BEIJING — When viewers tuned into China’s most popular dating show this spring, they saw beautiful women, brutal rejections and plenty of money worshiping, as when a female contestant was asked by a possible date whether she would like to go for a bicycle ride.
“I’d rather sit and cry in the back of a BMW,” she said.
Or when another woman, asked for a handshake, responded: “Only my boyfriend gets to hold my hand. Everyone else, 200,000 renminbi per shake,” or about $29,475.
Such witticisms made “If You Are the One,” produced by Jiangsu TV, the most watched reality television program in the country. Then the censors started watching.
Late last May, central government propaganda officials issued a directive calling the shows “vulgar” and faulting them for promoting materialism, openly discussing sexual matters and “making up false stories, thus hurting the credibility of the media.”
So the dating show, and others like it, got a makeover. Gone are fast cars, luxury apartments and boasts of flush bank accounts. Now the contestants entice each other with tales of civic service and promises of good relations with future mothers-in-law. One show now uses a professor from the local Communist Party school as a judge.
China’s television programmers are not far behind their Western counterparts in tapping demand for salacious entertainment. But that tends to conflict, sooner or later, with official notions of propriety and taste in China, which are a lot further behind.
“Traditionally for the government, there are several functions of the television industry,” said Ouyang Hongsheng, a media professor at Sichuan University. “Entertainment is last.”
Although all television stations are still state-owned, stations owned by provincial governments now compete with one another for ratings, national cable distribution and advertising revenue. The profits from these stations go back to local agencies, so provincial-level officials often think more about padding their budgets than enforcing decorum in the public media.
Still, central government propaganda officials reserve the right to intervene. And the minders in Beijing have no financial stake in the shows.
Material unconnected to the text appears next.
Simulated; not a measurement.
{"formula": "CrMn6Ge6", "space_group": "P6/mmm", "property": "optical response and colour of a metal", "method": {"name": "r²SCAN", "program": "dft", "known_error": "In our tests on 21 metals, its reflectance near 633 nm missed the measured one by 4 percentage points in the median, but by 19 to 28 in copper, TiN and AuAl₂, and in an earlier test by 38 in VN."}, "notes": ["The spectrum is that of independent particles, without local fields or spin–orbit coupling. The free electrons' damping isn't calculated, but taken as 0.1 eV. The transitions between bands are smeared by 0.1 eV, and their lifetimes, which would smooth peaks and dips, are left out.", "A reflectance is a flat surface's at normal incidence, and the colour is that of its mirror reflection in daylight. They and ε are means over polarisations. The film is free-standing and has that mean ε, and the sunlight is AM1.5G. The sphere is far smaller than the wavelength, and a value for a range is a mean over photon energy.", "These are the figures of the magnetic order that is given, and can change much with that order. The plasma energy and colour can be far off if the moments are false.", "The lowest plasmon is taken as the first energy at which ε₁ rises through zero with an ε₂ under 2, or under 5 if that zero is sharp. The strongest peak of energy loss can lie far higher. Over 8 eV ε₁ often grazes zero, so the plasmon can be many eV wide, and another zero could have counted. Its energy hasn't been tested against measurement.", "The remaining notes are on the crystal's structure and ground state.", "r²SCAN puts the magnetic metals Cr, Fe and Co too low in energy beside many of their compounds, so one that has been made can seem unstable, most of all where that element is among its competing phases.", "r²SCAN can give a metal moments that are too large, or that the real one lacks, and can choose the wrong order."], "structure": {"cell": {"a": 5.096, "c": 8.136}, "sites": [["Cr", "1a", 0, 0, 0], ["Mn", "6i", 0.5, 0, 0.2501], ["Ge", "2c", "1/3", "2/3", 0], ["Ge", "2d", "1/3", "2/3", 0.5], ["Ge", "2e", 0, 0, 0.3283]], "relaxed_in": "r²SCAN", "starting_structure": "a calculated one, made by putting other elements into a structure from the Materials Project or the Crystallography Open Database and relaxing it with the learned potential PET-OMat"}, "values": {"unscreened_plasma_energy_of_free_electrons_eV": 3.13, "least_unscreened_plasma_energy_over_polarisations_eV": 2.68, "polarisation_of_plasmon_and_onset": "along c", "lowest_plasmon_eV": 18.55, "interband_onset_eV": null, "reflectance_percent": {"450 nm": 48, "550 nm": 51, "633 nm": 52, "650 nm": 52}, "permittivity_at_633_nm": {"ε1": 7.1, "ε2": 24}, "interband_ε2": {"0.5 eV": 62, "0.75 eV": 37, "1 eV": 29, "1.25 eV": 24, "1.5 eV": 18, "2 eV": 23, "3 eV": 16, "5 eV": 12}, "colour_CIELAB": {"L*": 77, "a*": 0, "b*": 3, "C*": 3}, "sunlight_absorbed_by_an_opaque_piece_percent": 46, "daylight_through_a_10_nm_film_percent": 21, "width_of_hyperbolic_range_eV": 0.0, "absorption_of_a_small_sphere_in_water_um2_per_um3": {"400 to 700 nm": 13, "700 to 1350 nm": 4.9}, "mean_interband_ε2_from_800_to_2500_nm": 32}, "ground_state": {"method": "r²SCAN", "program": "dft", "energy_above_hull_meV_per_atom": 56, "magnetic_order": "ferrimagnetic"}, "notes_on_the_results": {"notes": ["The free electrons' plasma energy is 3.13 eV (2.7 across c and 3.9 along c). The plasmon is given for light polarised along c, where the crystal conducts best. That polarisation's ε₁ first rises through zero at 1.74 eV, but with an ε₂ of 15 that is too damped to count as a plasmon. The lowest zero that is sharp, or has little loss, is the plasmon at 18.55 eV.", "Up to 8 eV, the mean ε₂ of the transitions between bands has a local peak of 24 at 2.0 eV. For light polarised along c, the ε₂ of the transitions between bands is already over 1 at 0.3 eV, the lowest energy that is looked at, so no onset is given. A clear window, in which it stays under 1 just above the plasmon, is looked for only where the plasmon lies under 5 eV.", "At 633 nm, depending on the polarisation, it reflects 55% across c and 47% along c, a contrast of 8 points.", "The absorption of a small sphere of it in water has no strong, clear peak between 0.5 and 5 eV, but rises to 42 μm² per μm³ by 5 eV. The sphere's plasmon needs ε₁ near −3.5 and a small ε₂.", "From 0.41 eV to 1.74 eV, ε₁ is negative for one polarisation and positive for another, and that is the widest of several such stretches. But to count as hyperbolic it has to be larger in size than ε₂ in both, and no such range is 0.05 eV wide. Within that stretch it comes nearest at 0.92 eV, where ε is 16 + 26i across c and −33 + 40i along c."]}, "run_times": {"this_property": ["r²SCAN single point with independent-particle optics (13 atoms, 600 k-points, 192 bands, k·p interpolation between the k-points, spin-polarised): 1.9 min on 16 vCPUs (AMD EPYC)."]}}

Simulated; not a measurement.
{"material": "amorphous In₄₇Sn₃₀Zr₂₃ oxide", "nominal_atomic_percent": {"In": 17.0, "O": 63.83, "Sn": 10.85, "Zr": 8.32}, "how_its_cells_were_made": "The learned potential PET-MAD-S 1.6 cooled 6 melts of about 100 atoms (starting temperature 3500 to 4300 K) at 77 to 260 K/ps, with its pressure corrected to DFT's, to 45% of their starting temperature, and then to 300 K in a few ps. VASP, in r²SCAN+rVV10 without spin, then relaxed each glass's atoms and volume at 0 K. Springs kept the hot anions from pairing. So fast a quench leaves more disorder than a real glass has, and the composition may really crystallise or unmix.", "cell": "Number 5 of 6. One cell's values scatter about the glass's.", "atoms_in_the_cell": {"In": 16, "O": 62, "Sn": 11, "Zr": 8}, "structure": {"method": "A learned potential's quench, last relaxed in r²SCAN+rVV10 by our DFT code.", "cubic_cell_side_angstrom": 10.607, "positions_angstrom": {"In": [[1.27, 0.6, 1.16], [1.35, 7.4, 6.08], [10.32, 6.43, 3.42], [6.62, 0.04, 5.54], [0.48, 1.2, 5.66], [3.43, 1.49, 3.96], [3.6, 6.0, 8.82], [3.38, 3.28, 1.06], [5.52, 7.28, 0.9], [8.57, 4.79, 5.77], [0.64, 3.45, 2.88], [4.86, 8.01, 6.25], [9.05, 8.36, 0.4], [8.64, 2.08, 7.67], [9.04, 4.06, 0.43], [8.86, 8.38, 6.35]], "O": [[2.41, 2.83, 7.51], [8.28, 6.59, 7.4], [2.42, 4.64, 10.13], [5.33, 5.81, 7.28], [2.13, 2.07, 2.36], [10.59, 7.95, 7.71], [8.28, 5.39, 9.69], [6.93, 8.91, 7.1], [3.01, 7.84, 4.87], [9.88, 10.43, 6.8], [8.61, 9.85, 9.47], [1.6, 2.88, 4.7], [10.32, 5.08, 1.73], [1.12, 10.04, 3.08], [9.01, 7.8, 2.42], [1.23, 7.45, 2.26], [10.47, 6.94, 10.25], [2.41, 0.55, 5.7], [1.38, 5.69, 4.58], [6.86, 0.71, 3.47], [5.4, 3.43, 0.31], [4.37, 4.36, 2.81], [10.28, 1.3, 9.1], [2.17, 10.16, 8.34], [10.42, 5.38, 6.66], [6.76, 5.91, 2.08], [7.9, 1.66, 5.77], [6.72, 0.62, 0.29], [6.46, 8.72, 2.2], [7.34, 3.95, 7.19], [9.84, 1.0, 3.97], [4.61, 0.42, 9.05], [5.56, 6.91, 4.63], [10.5, 8.25, 4.85], [8.97, 10.26, 1.64], [10.53, 2.79, 6.96], [7.18, 7.81, 9.9], [5.14, 9.22, 0.13], [2.85, 9.86, 1.03], [4.17, 10.11, 3.38], [2.35, 1.87, 10.33], [2.16, 5.97, 7.38], [5.28, 5.87, 10.01], [6.72, 3.83, 4.43], [2.18, 4.87, 2.17], [8.04, 2.59, 9.76], [3.9, 7.22, 2.3], [3.69, 4.67, 5.49], [10.53, 4.31, 9.41], [9.57, 3.77, 4.18], [0.32, 9.74, 10.58], [7.94, 9.14, 4.59], [8.54, 6.44, 4.61], [4.95, 2.85, 7.98], [4.79, 10.13, 6.28], [10.24, 2.18, 1.03], [6.96, 0.87, 8.17], [2.67, 7.38, 10.17], [4.75, 2.04, 5.56], [4.53, 8.24, 8.36], [7.86, 3.06, 1.93], [4.81, 1.86, 2.25]], "Sn": [[3.37, 9.3, 9.77], [5.96, 2.09, 9.55], [2.72, 8.8, 2.82], [5.46, 3.87, 6.21], [6.15, 3.95, 2.28], [1.46, 6.14, 0.7], [7.15, 7.4, 3.52], [6.76, 6.14, 8.69], [9.94, 6.04, 8.53], [5.64, 10.59, 2.0], [8.84, 0.93, 0.11]], "Zr": [[8.19, 2.23, 3.88], [1.56, 4.24, 6.19], [9.75, 9.65, 3.41], [0.17, 9.87, 8.6], [3.76, 1.08, 7.18], [3.38, 5.83, 3.77], [6.44, 9.63, 8.99], [1.16, 2.8, 9.08]]}}, "density": {"method": "The volume that VASP's r²SCAN+rVV10 gave after the learned potential's quench.", "known_error": "It was 4% from the measured density (root mean square) in 45 oxide glasses and dense films.", "g_per_cm3": 6.77}, "thermal_conductivity": {"method": "Calculated by the harmonic theory of Allen and Feldman, in r²SCAN+rVV10 without spin, by our plane-wave PAW DFT code. That relaxed the cell's atoms again at its volume, to 0.003 eV/Å, and found its force constants by perturbation theory, at 500 eV and Γ. They were interpolated to 4×4×4 wavevectors, with the long-ranged forces of the Born charges. A mode's diffusivity sums its couplings to the others by the heat flux, and we gave that sum's delta function a Gaussian's standard deviation of 1.1 meV, which is four spacings of the lower half of the modes. The modes have Bose–Einstein statistics, and the structure is frozen at every temperature. Anharmonicity, the long free paths of sound waves, any electrons' heat and a film's interfaces are left out.", "known_error": "It usually reads low, and it failed its check on films. For about 55 bulk oxide glasses at room temperature, it gave a median 0.8 of the measured value, and 0.65 to 1.1 for eight in ten. About a quarter of those were measured as diffusivities, which we multiplied by our own heat capacities. For 19 oxide and nitride films the median was 0.8 too, but that range was 0.5 to 1.6, and it predicted the changes between one laboratory's films no better than assuming none. In–Zn and In–Ga–Zn oxides read 0.45 to 0.75, and no oxide of Hf or Zr could be checked. Other temperatures are nearly unchecked, and the cold values can be much lower still, as Si₃N₄'s was at 100 K.", "cautions": ["Some of these results are doubtful; see the notes after them."], "at_300_k_w_per_m_k": 0.962, "along_x_y_and_z_at_300_k_w_per_m_k": [0.95, 0.944, 0.991], "by_temperature_w_per_m_k": {"100 K": 0.498, "150 K": 0.681, "200 K": 0.811, "250 K": 0.9, "300 K": 0.962, "400 K": 1.04, "500 K": 1.08, "600 K": 1.1}, "notes_on_the_results": {"cautions": ["In this cell, some interpolated modes away from Γ are imaginary, and are left out."]}}, "dielectric_response": {"method": "Perturbation theory in r²SCAN+rVV10 by our DFT code, on a shifted 2×2×2 mesh, with the ions' part from the harmonic modes at Γ. One soft mode can dominate that part in a cell.", "known_error": "These weren't themselves checked against measurements. In 356 oxide cells both constants were a median 2% above those of a method in VASP, whose static constant erred by about 25% against measured oxides. That one was 1.6 to 1.8 times too high for five of nine films with much La or Zr, and only 0.4 to 0.6 of the four highest measured constants, those of Nb₂O₅, SrTa₂O₆, LaLuO₃ and a bismuth borate.", "electronic_dielectric_constant": 4.64, "static_dielectric_constant": 24.9, "mean_born_charges_e": {"In": 3.43, "O": -2.3, "Sn": 4.27, "Zr": 5.09}}, "notes_on_the_results": {"remarks": ["1 of the 6 melts showed Bragg peaks at first, and ended amorphous only when cooled again, faster."]}, "run_times": ["r²SCAN+rVV10 relaxation, perturbation theory with a field and Allen–Feldman sums in our DFT code (97 atoms): 609 s on 16 vCPUs (AMD EPYC)."]}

Since its debut in January, “If You Are the One” has been at the center of the storm. Each episode is like a game, as 24 women are presented with a parade of eligible bachelors. The men are subjected to abrasive questioning and ego-deflating sound effects of rejection. The entire process, 30 minutes in taping, is edited down to about 10 minutes on screen. The result is what might happen if the “The Bachelor” and “The Gong Show” produced an offspring with attention-deficit disorder.
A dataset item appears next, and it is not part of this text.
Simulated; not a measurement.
{"formula": "Mg2Pd3Sn3", "space_group": "P6_3/mcm", "property": "optical response and colour of a metal", "method": {"name": "r²SCAN", "program": "dft", "known_error": "In our tests on 21 metals, its reflectance near 633 nm missed the measured one by 4 percentage points in the median, but by 19 to 28 in copper, TiN and AuAl₂, and in an earlier test by 38 in VN."}, "notes": ["The spectrum is that of independent particles, without local fields or spin–orbit coupling. The free electrons' damping isn't calculated, but taken as 0.1 eV. The transitions between bands are smeared by 0.1 eV, and their lifetimes, which would smooth peaks and dips, are left out.", "A reflectance is a flat surface's at normal incidence, and the colour is that of its mirror reflection in daylight. They and ε are means over polarisations. The film is free-standing and has that mean ε, and the sunlight is AM1.5G. The sphere is far smaller than the wavelength, and a value for a range is a mean over photon energy.", "The lowest plasmon is taken as the first energy at which ε₁ rises through zero with an ε₂ under 2, or under 5 if that zero is sharp. The strongest peak of energy loss can lie far higher. Over 8 eV ε₁ often grazes zero, so the plasmon can be many eV wide, and another zero could have counted. Its energy hasn't been tested against measurement.", "The remaining notes are on the crystal's structure and ground state.", "r²SCAN puts grey tin, the reference for Sn, about 0.1 eV per atom too far below white tin, the metal (against the real difference in Mehl et al., arXiv:2010.07168). So a metal's formation energy can be about 0.1 eV too high for each Sn atom, as our fit to measured intermetallics also finds, with a wide scatter. That changes its energy above the hull only where elemental Sn is a competing phase."], "structure": {"cell": {"a": 7.927, "c": 5.771}, "sites": [["Mg", "4d", "1/3", "2/3", 0], ["Pd", "6g", 0.3778, 0, 0.25], ["Sn", "6g", 0.7181, 0, 0.25]], "relaxed_in": "r²SCAN", "starting_structure": "a calculated one from the Alexandria database"}, "values": {"unscreened_plasma_energy_of_free_electrons_eV": 5.25, "least_unscreened_plasma_energy_over_polarisations_eV": 5.0, "polarisation_of_plasmon_and_onset": "none, as they are those of the mean ε", "lowest_plasmon_eV": 13.02, "interband_onset_eV": null, "reflectance_percent": {"450 nm": 63, "550 nm": 66, "633 nm": 65, "650 nm": 65}, "permittivity_at_633_nm": {"ε1": -9.1, "ε2": 24}, "interband_ε2": {"0.5 eV": 63, "0.75 eV": 53, "1 eV": 43, "1.25 eV": 37, "1.5 eV": 25, "2 eV": 23, "3 eV": 9.7, "5 eV": 5.6}, "plasmonic_quality_−ε1/ε2_at_633_nm": 0.38, "colour_CIELAB": {"L*": 85, "a*": -2, "b*": 2, "C*": 3}, "sunlight_absorbed_by_an_opaque_piece_percent": 31, "daylight_through_a_10_nm_film_percent": 20, "width_of_hyperbolic_range_eV": 0.0, "absorption_of_a_small_sphere_in_water_um2_per_um3": {"400 to 700 nm": 16, "700 to 1350 nm": 4.1}, "mean_interband_ε2_from_800_to_2500_nm": 44}, "ground_state": {"method": "r²SCAN", "program": "dft", "energy_above_hull_meV_per_atom": 103, "magnetic_order": "none"}, "notes_on_the_results": {"notes": ["The free electrons' plasma energy is 5.25 eV (5.4 across c and 5.0 along c). With the transitions between bands, the lowest plasmon lies at 13.02 eV, where the mean ε₁ rises through zero and ε₂, with the free electrons' part, is 0.92.", "The mean ε₂ of the transitions between bands is already over 1 at 0.3 eV, the lowest energy that is looked at, so no onset is given. A clear window, in which it stays under 1 just above the plasmon, is looked for only where the plasmon lies under 5 eV.", "At 633 nm, depending on the polarisation, it reflects 64% across c and 67% along c, a contrast of 3 points.", "The absorption of a small sphere of it in water has no strong, clear peak between 0.5 and 5 eV, but rises to 93 μm² per μm³ by 5 eV. The sphere's plasmon needs ε₁ near −3.5 and a small ε₂."]}, "run_times": {"this_property": ["r²SCAN single point with independent-particle optics (16 atoms, 288 k-points, 239 bands, k·p interpolation between the k-points): 3.3 min on 4 vCPUs (AMD EPYC)."]}}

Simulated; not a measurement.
{"formula": "VS2", "space_group": "P-3m1", "property": "dilute substitutional solute", "of": {"solute": "Sn"}, "method": {"name": "r²SCAN+rVV10 supercell, relaxed in a fixed cell and corrected for its strain", "program": "dft", "known_error": "In pure non-magnetic metals, plain r²SCAN missed 22 measured heats of solution by 0.13 eV on average and up to 0.5, 32 changes of volume by 0.6 Å³ and up to 3.8, with transition metals' the worst, and 18 bindings with a vacancy by 0.07 eV and up to 0.2, and all three heats at saturation were 0.3 to 0.7 eV too high; no compound was checked; no magnet was checked in this functional."}, "notes": ["One atom of Sn took the place of one of V or S in a ferromagnetic supercell of 54 atoms that repeats every 9.8 Å, and the atoms were relaxed in the fixed cell. Each of two unlike sites was calculated.", "The remaining notes are on the crystal's structure and ground state.", "A real form can lie above another if it is made at high pressure or temperature. DFT can also misrank two forms, as r²SCAN puts rutile above anatase, and hcp Co above bcc.", "r²SCAN+rVV10 can give a metal moments that are too large, or that the real one lacks, and can choose the wrong order."], "caution": "Some of these results are doubtful; see the notes after them.", "structure": {"cell": {"a": 3.257, "c": 5.747}, "sites": [["V", "1a", 0, 0, 0], ["S", "2d", "1/3", "2/3", 0.2472]], "relaxed_in": "r²SCAN+rVV10", "starting_structure": "a calculated one from the Materials Project"}, "values": {"replaces": "V", "heat_of_solution_from_its_element_eV": -0.36, "chemical_potential_of_the_replaced_atom_for_that_heat_from_its_element_eV": -3.08, "heat_of_solution_at_saturation_eV": 1.09, "change_of_volume_Å3_per_solute_atom": 13.6}, "ground_state": {"method": "r²SCAN+rVV10", "program": "dft", "energy_above_hull_meV_per_atom": 27, "magnetic_order": "ferromagnetic", "kind_of_order_is_decided_in_this_method": false}, "notes_on_the_results": {"notes": ["Its heat of solution on V is −0.36 eV, counted from grey Sn (space group Fd-3m), so dissolving it gives off heat. By these energies the host lies above a mixture of other phases, and so can't grow in equilibrium. The conditions that those would set stand in for its growth, with a chemical potential, counted from the element at 0 K, of −3.08 eV for V. The heat would be 0.28 eV on S. At saturation the heat on V is 1.09 eV, with chemical potentials, counted from the elements at 0 K, of −1.45 eV for Sn and −3.08 eV for V, in equilibrium with solid VS₄ from the Materials Project, solid V₅S₈ from the Materials Project and solid SnS₂ from the Materials Project. The higher the heat at saturation, the less dissolves. The host lies 27 meV per atom above its competing phases of other formulas, and is taken as level with them for the chemical potentials, which is a convention: setting them by the host and some of those phases could move a heat by many times that much. r²SCAN+rVV10 puts grey tin about 0.1 eV too low beside the metal, which raises a heat that is counted from it.", "With the Sn on V, relaxing moves the nearest atoms: 6 S by 0.09 to 0.19 Å outwards. The Sn ends 0.09 Å off the site, and as nearest neighbours has 6 S at 2.46 to 2.53 Å. By the cell's stress and the host's bulk modulus, each atom of Sn would swell the crystal by 13.6 Å³, or 77% of a mean atom's volume. For the fixed cell's strain, 0.04 eV has been taken off its energy there. For a large misfit, larger cells changed the heats by up to 0.2 eV in our three tests, and may change them by more. The solute is set against the supercell relaxed without it, which lies 0.19 eV under the undistorted crystal. The Sn has next to no moment. It changes the crystal's net moment by −0.78 μB.", "On S the Sn would change the volume by +8.6 Å³, ends 1.10 Å off the site, and has 5 S at 2.61 to 3.03 Å and 1 V at 3.06 Å.", "No site between the atoms was calculated. Each cell was relaxed again after the Sn had been pushed 0.3 Å off its place, so that no symmetry could hold it. That lowered the cell's energy by 0.20 eV for the lone Sn on V and 0.09 eV for the lone Sn on S, and the results above are for those forms. A lower form may still have been missed. Zero-point motion and the entropy of vibrations are left out.", "Only the neutral solute was calculated. The host's bands only touch or overlap slightly, so the real crystal may have a gap, and a charged solute may then cost less.", "The remaining notes are on the crystal's structure and ground state.", "Another structure of this formula, one from the Materials Project in space group P6_3/mmc, lies 13 meV per atom below the crystal.", "The magnetic order is undecided, since the lowest states are too close to rank with confidence.", "The V ions lie on a symmetry axis and, by a rough count from the net moment, may have their d level partly filled, and no run started from a Jahn–Teller distortion that alternates from ion to ion. So r²SCAN+rVV10 could have missed a gap that needs such a distortion, or an order of the orbitals or charges.", "The ground state's bands, in r²SCAN+rVV10, touch or overlap only slightly, and that functional can close a real gap."]}, "run_times": {"this_property": ["Choice of a supercell: 4 s on 16 vCPUs (AMD EPYC).", "r²SCAN+rVV10 single point (3 atoms, 2,592 k-points, spin-polarised): 26 s on 16 vCPUs (AMD EPYC).", "r²SCAN+rVV10 single point, 9 runs (spin-polarised): from 24 s (3 atoms, 2,592 k-points) to 5.9 min (54 atoms, 144 k-points) on 16 vCPUs (AMD EPYC), summing to 29 min.", "r²SCAN+rVV10 relaxation in a fixed cell, 8 runs (54 atoms, 18 k-points, spin-polarised): from 37 s (5 steps) to 3.2 min (11 steps) on 16 vCPUs (AMD EPYC), summing to 14 min.", "Together these used 12 vCPU-hours.", "Its runs, timed or not, include those on the perfect crystal, but not any shared ones behind its elements' energies and its competing phases."]}}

Before the changes, the courtship tended to focus on financial matters, and the decisions were swift and ruthless. Personal introduction videos were stamped with “owns car, house” (or the unfortunate opposite) on the bottom half of the screen.
During one precensorship episode, a woman said to a potential 33-year-old suitor, “You say you’re good at what you do, but then how can you still just be a salesman?”
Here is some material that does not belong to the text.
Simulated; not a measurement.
{"formula": "Nd3FeGaSe7", "space_group": "P6_3", "property": "magnetic ground state among collinear orders", "method": {"name": "r²SCAN", "program": "our DFT code", "known_error": "On insulators without a U in our tests, it told rightly whether a magnet has a net moment or is an antiferromagnet in 124 of 135, missed measured ordered moments by 0.4 μB on average, and gave an order to 9 of 22 that really have none. Its competing phases and elements may have used any of our builds. Put on one zero, their energies agreed within 0.13 meV per atom in nine of ten, but about one magnetic run in fifty ended in another state."}, "notes": ["The moments are spins alone, and a site's is that within a sphere whose radius is about 0.4 of its atom's shortest bond.", "Nd is calculated as trivalent, with its 4f electrons held in the core, so their moment and levels are left out. Its PAW file is pslibrary's, regenerated with an added f projector that was set by agreement with VASP."], "caution": "Some of these results are doubtful; see the notes after them.", "structure": {"cell": {"a": 10.313, "c": 6.507}, "sites": [["Nd", "6c", 0.158, 0.3762, 0], ["Fe", "2a", 0, 0, 0.319], ["Ga", "2b", "1/3", "2/3", 0.4186], ["Se", "2b", "1/3", "2/3", 0.7847], ["Se", "6c", 0.088, 0.5654, 0.2718], ["Se", "6c", 0.1019, 0.2365, 0.5787]], "relaxed_in": "r²SCAN", "starting_structure": "a measured one from the Crystallography Open Database"}, "values": {"magnetic_order_without_4f_moments": "antiferromagnetic", "kind_of_order_is_decided_in_this_method": false, "net_moment_without_4f_moments_μB_per_formula_unit": 0.0, "site_moments_without_4f_moments_μB": {"Fe": [3.39, -3.39]}, "list_of_orders_from_another_structure_or_filling": [{"order": "spins opposed in all of the Fe–Fe pairs at 3.30 Å and 2/3 at 10.26 Å", "energy_meV_per_magnetic_atom": -146}, {"order": "spins opposed in half of the Fe–Fe pairs at 3.30 Å and 2/3 at 10.26 Å", "energy_meV_per_magnetic_atom": -128}, {"order": "spins opposed in none of the Fe–Fe pairs at 3.30 Å and 2/3 at 10.26 Å", "energy_meV_per_magnetic_atom": -108}, {"order": "parallel spins", "energy_meV_per_magnetic_atom": 0}, {"order": "the ground state's order (spins opposed in all of the Fe–Fe pairs at 3.30 Å and none at 10.26 Å)", "energy_meV_per_magnetic_atom": 24}]}, "ground_state": {"method": "r²SCAN", "program": "our DFT code", "energy_above_hull_meV_per_atom": 4}, "notes_on_the_results": {"notes": ["By their coarse meshes of k-points, the list's energies can be several meV off.", "The magnetic order is undecided, since the states that were compared may fill their orbitals differently. The values are for the one that ends lowest. Spins are opposed in all of the Fe–Fe pairs at 3.25 Å. The spins form alternating (001) layers, 3.3 Å apart.", "This is the lowest state found from 11 collinear starts. The list's distances and energies, per Fe, are from rougher runs with fewer k-points, on the structure to which parallel spins first relaxed. With the two compared states relaxed and with the full k-points, this state lies 46 meV per Fe below parallel spins. The order that is lowest in the list ends 0.1 meV per Fe above this one. The list leaves out further states, from +7.5 up. In the list, the states at 0 and +24 are metals.", "The starting structure's symmetry leaves electrons in a partly filled degenerate level, which this order's lower symmetry splits. Parallel spins weren't found with it split alike, so the difference between the two isn't a coupling of spins alone.", "A distortion to a lower symmetry strains the crystal by up to 0.5% and shifts atoms by up to 0.04 Å, which is averaged out in the structure that is given. Before that averaging, Fe has 6 Se at 2.62 to 2.72 Å.", "The list is from before parallel spins gained 125 meV per Fe, so its differences hold much of that gain, and aren't couplings of the spins.", "Without a U, the gap in r²SCAN of a compound with moments on an open d shell can be several times too narrow."]}}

Another contestant, the 20-year-old son of a wealthy businessman, showed off his multicolored sports cars and bank statements that indicated a balance of six million renminbi (about $884,000).
Ma Nuo, 22, the woman who professed to prefer crying in a BMW over riding a bike, denied in an interview that she thought too much about money. She said the producers played up her comment for publicity. “I only wanted to reject him, but in a creative way,” she said.